SLAs & Acceptance Criteria¶

Production SLAs¶

SLA	Target	Measurement
Control plane API availability	99.9%	Uptime checks + gateway health
API read response time (p99)	≤ 10ms	Histogram on cached read paths
Task scheduling latency (median)	≤ 50ms	Ready detection → dispatch
Task scheduling latency (p95)	≤ 500ms	End-to-end scheduling path
Task execution correctness	≥ 99% pass rate	Task success / (success + failure)
Worker failure detection	≤ 30s	Heartbeat stream gap
Event durability	≤ 1s	Async path to durable audit log

The 10ms read SLA is the hardest constraint in the system. It is the reason the cache architecture exists. Any code path that reads from Postgres synchronously on a hot API endpoint is a bug — not a performance issue, a correctness issue.
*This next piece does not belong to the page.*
First-principles data

r2SCAN+SOC predicts that the (001) surface plane of Ca4PdIn (C2/c) (thickness t = 5.6 Å) (remark: doubtful: it includes the strain energy of another functional's geometry) has a specific surface energy of 0.6 J/m^2. r2SCAN meta-GGA gives BaPdSnSi2 (I4mm) a length of lattice vector a of 4.615 Å and a unit-cell parameter c of 10.58 Å. r2SCAN meta-GGA predicts that Nb on the vanadium site (Nb_V) (next to 8 V) in V7Ru (Im-3m) (1 in every 28 substituted) has a substitution energy E_sub of 0.4 eV. rVV10 gives Ca on the Hf site (Ca_Hf) in 1T-hafnium ditelluride (P-3m1) (1 in every 9 substituted) a near-Fermi-level density of states (DOS, window half-width ≈ 0.4 eV) of 0.293 states/eV per atom. HSE06 hybrid DFT gives the (11-20) surface plane of FrCrSe2 (R-3m) (thickness t = 7.7 Å) a computed E_gap of 1.1 eV. DFT-LDA predicts that the (110) surface of Co2AgAl3 (P4/mmm) (8.0 Å film) has a vacuum work function of 4.9 eV. PET-OMat-S (machine-learned potential) predicts that a neutral Pd-on-Pt antisite in Sc4Pt2PdCu (R-3m) (32-atom cell, from the pure elements) has an E_form of 0.8 eV. DFT (PBEsol) predicts that the (100) surface plane of Zn2TaN3 (Cmc2_1) (thickness t = 4.9 Å) has a specific surface energy of 1.1 J/m^2. DFT (PBEsol) gives Mg on the Si site (Mg_Si) in BaSi2 (barium disilicide) (P6/mmm) (1 in every 24 substituted) a substitution energy E_sub of 0.1 eV. DFT-LDA predicts that As substituting for O in CsK4CuO2Se (P4/mmm) (1 in 8) (remark: doubtful: it includes the strain energy of another functional's geometry) has a substitution energy E_sub of 4.6 eV. PET-MAD-S 1.6 (machine-learned potential) gives I on the Te site (I_Te) (site 2 of 2) in Pb4SnSe2Te3 (C2/m) (1 in every 9 substituted) a substitution energy E_sub of -0.2 eV. PBEsol+SOC gives rock-salt CrN (Fm-3m) (remark: not the ground state) a net magnetic moment μ of 0.9 μB/atom. OFR2 predicts that a neutral Co-on-Hf antisite (Co_Hf) (6-fold site) in Hf3Co4Si4 (Immm) (33-atom cell, chemical potentials of the pure elements) (remark: doubtful: it includes the strain energy of another functional's geometry) has an E_form of 3.1 eV. WC predicts that Bi substituting for Mg in MgCuSnS4 (Imma) (1 in 4) (remark: doubtful: it includes the strain energy of another functional's geometry) has a substitution energy E_sub of 1.5 eV. B3LYP predicts that a neutral Mg-on-Se antisite (Mg_Se) (site 2 of 4) in Mg3Cd3Se4Te2 (P3m1) (cell size N_atoms = 48) (remark: doubtful) has a computed largest gap near EF of 1.066 eV and a total spin magnetic moment of the cell of 0.000 Bohr magnetons. r2SCAN+rVV10 predicts that the (110) surface plane of Cr3Ru (P4/mmm) (thickness t = 6.0 Å) (remark: doubtful: the run may have ended in a false, metastable or unconverged electronic or spin state) has a net magnetic moment μ of 1.9 μB/atom.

MVP functional acceptance¶

Criterion	Phase delivered
Spawn and run a persistent agent	Phase 1
Planner produces task DAGs from a goal	Phase 4
Scheduler detects ready tasks and dispatches to workers	Phase 1
Worker executes tasks and returns results persisted in Postgres	Phase 1/2
Task state transitions emit events to `events` table	Phase 1
Observability traces visible for each task execution	Phase 5
Tool runtime can run sandboxed command and return artifact	Phase 2

Scale targets¶

Target	Value
Concurrent agents	Millions
Tasks per day	100M+
No single API call >	10ms
Worker failure detection	≤ 30s

These are design targets. Load-testing procedures live in the Astra repo.